The Rams built powerful squads during the 1940s and
1950s, winning an NFL championship and six Western
Division titles. Starring during the era were wide
receiver Tom Fears and quarterback-punter Norm Van
Brocklin, both eventual Hall of Fame members. The
Rams were one of the NFC’s most consistent teams
during the 1970s and 1980s, reaching the playoffs
14 times from 1973 to 1989 and capturing a league-record
seven consecutive division titles from 1973 to 1979.

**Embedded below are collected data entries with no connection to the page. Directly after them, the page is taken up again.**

First-principles data

With HLE17, we obtain for ScAl4As5 [#82] a calculated smallest direct gap of 2.337 eV.
Calculations on Zr4InO2S [P-6m2] with SevenNet-0 (machine-learned potential) yield an enthalpy of formation of -1.6 eV/atom.
Calculations on Ta2Ru [#164] with WC yield a V/N of 16 Å³/atom.
Calculations on Nb2Ru [#140] (keeping the Nb2Fe lattice) with HSE (remark: without LO-TO splitting) yield a highest Γ-point phonon frequency of 319 cm^-1.
With GGA-PBEsol, we obtain for LaIrZn [#187] (remark: doubtful) a mean Fermi velocity ⟨vF⟩ of 3.687 10⁵ m/s.
With LDA, we obtain for Pt3Si2 [#164] (keeping the Ir3Si2 lattice) a calculated band gap Eg of 0.0 eV.
With r²SCAN, we obtain for MgInGaTe4 [#82] a lowest optical-branch frequency at the BZ center (negative for an imaginary mode) of 55.10 cm^-1.
Calculations on BeCd3Se2Te2 [#42] with SG4 yield an enthalpy of formation of -0.4 eV/atom.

Computed values

* ordered Zr₀.₅Ti₀.₅Si₂ in P2/c, neutral zirconium-on-titanium antisite defect (Zr_Ti), 36-atom cell, from the pure elements: SevenNet-l3i5 (machine-learned potential) defect formation energy 0.2 eV
* Ba2TiPbO6 in P4mm, neutral Ti interstitial, 30-atom cell, from the pure elements: r2SCAN+rVV10 (remark: doubtful: it includes the strain energy of another functional's geometry) defect formation energy -1.9 eV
In the lab, unstrained Na3BiO4 (monoclinic, P2/c) shows a band gap of 2.61 eV (powder). With HSE06@PBE, we obtain for Na3BiO4 in Cmmm (-2.4% biaxial strain in the (001) plane) a calculated smallest valence-to-conduction band gap at the same k-point of 2.537 eV.

In the lab, unstrained AlPS4 (P222) shows a volume of 23.99 Å³/atom (diffraction). Calculations on AlPS₄ in I222 (+0.8% biaxial strain in the (001) plane) with DFT-LDA yield a cell volume per atom of 22.7 Å^3/atom.

In the lab, O2Si (P3221) shows a C44 of 57.94 GPa (α-quartz, single crystal, 298 K), a Poisson's ratio of 0.08 (quartz), a longitudinal speed of sound of 6.05 km/s (α-quartz, 298 K), a transverse speed of sound of 4.09 km/s (295 K, Voigt-Reuss-Hill average of measured elastic constants) and a Debye temperature of 570 K (α-quartz, 298 K, from elastic constants). Calculations on alpha-quartz O₂Si with Vashishta (force field) yield a single-crystal elastic constant C44 of 32.05 GPa, a VRH Poisson's ratio of 0.212, a vL (polycrystal) of 5.322 km s⁻¹, a speed of sound (shear waves, polycrystal) of 3.217 km s⁻¹ and a Debye temperature from elastic wave velocities of 455.2 K.

When Sb2Se3 (R-3m) is measured, a = 4.02 Å (film, 15 nm, RHEED). When Sb2Se3 (orthorhombic, Pnma) is measured, the density is 5.81 g/cm³. Calculations on rhombohedral Sb₂Se₃ in R-3m with PBE+D3(BJ) yield a lattice parameter a of 4.025 Å, a cell parameter along the c axis of 27.98 Å, a ρ_calc of 6.097 g/cc and an average nearest-neighbour interatomic distance of 2.836 Å.

In experiments on unstrained PbS (Fm-3m), the refractive index is 3.88 (at 413.3 nm). In experiments on unstrained PbS (NaCl type, Fm-3m), the electronic permittivity is 18.4 (77 K). Calculations on galena (PbS) in Fm-3m (+3.6% uniaxial strain along [111], other dimensions held) with DFT (PBE) (remark: doubtful) yield a direction-averaged optical dielectric constant of 14.96 and a directionally averaged long-wavelength refractive index of 3.868.

As measured, O2Zr (P21/c) has a bulk modulus of 159 GPa (powder, 298 K, synchrotron X-ray diffraction under hydrostatic pressure). With PET-OMAD-S (machine-learned potential), we obtain for t-O₂Zr a bulk modulus K of 183 GPa.

Measurements on Ba2MoNiO6 (Fm-3m) find an ordered moment of 2.04 μB (for Ni, neutron powder diffraction). Calculations on double perovskite Ba₂MoNiO₆ with revTPSS yield a largest local magnetic moment (spin contribution) of 1.604 μB.

With DFT (PBE), we obtain for B₆Co₆ErNi₆ in R-3m a cell volume per atom of 9.9 Å^3/atom.

With SevenNet-0 (machine-learned potential), we obtain for Co2NiSi6 in I4/mmm an E_form of -0.45 eV/atom.

With DFT (PBEsol), we obtain for FeNiP in P-62m a D(E) averaged from about 0.2 eV below to about 0.2 eV above EF of 0.543 states/eV per atom, a spin polarization around the Fermi energy of -67.15 % and a largest local magnetic moment (spin contribution) of 1.283 μB.

Calculations on HfSi₄Ta₂Zr in Pmm2 (-1% biaxial strain in the (001) plane) with DFT (PBE) (remark: doubtful) yield a strain energy of 2.561 meV/atom.

With DFT (PBE), we obtain for Ru6PbGe in P-6m2 an average nearest-neighbour interatomic distance of 2.722 Å, a lattice parameter a of 5.617 Å, a cell parameter along the c axis of 4.427 Å and a mean distance d_avg of the 12 nearest atoms from the Ru site of 2.775 Å.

Led by quarterback Kurt Warner, the Rams won the franchise’s
first Super Bowl in 2000, defeating the Tennessee
Titans. St. Louis returned to the title game two years
later but lost to the New England Patriots on a last-second
The Cleveland Rams were founded in 1936 as a member
of the American Football League (a different league
than the AFL that later merged with the NFL). A year
later the team joined the NFL. The Rams moved frequently,
playing in three different stadiums over several losing
seasons. In 1945 a remarkable turnaround occurred
as rookie quarterback Bob Waterfield led the Rams
to a 9-1 win-loss record and a 15-14 victory over
the Washington Redskins in the NFL Championship Game.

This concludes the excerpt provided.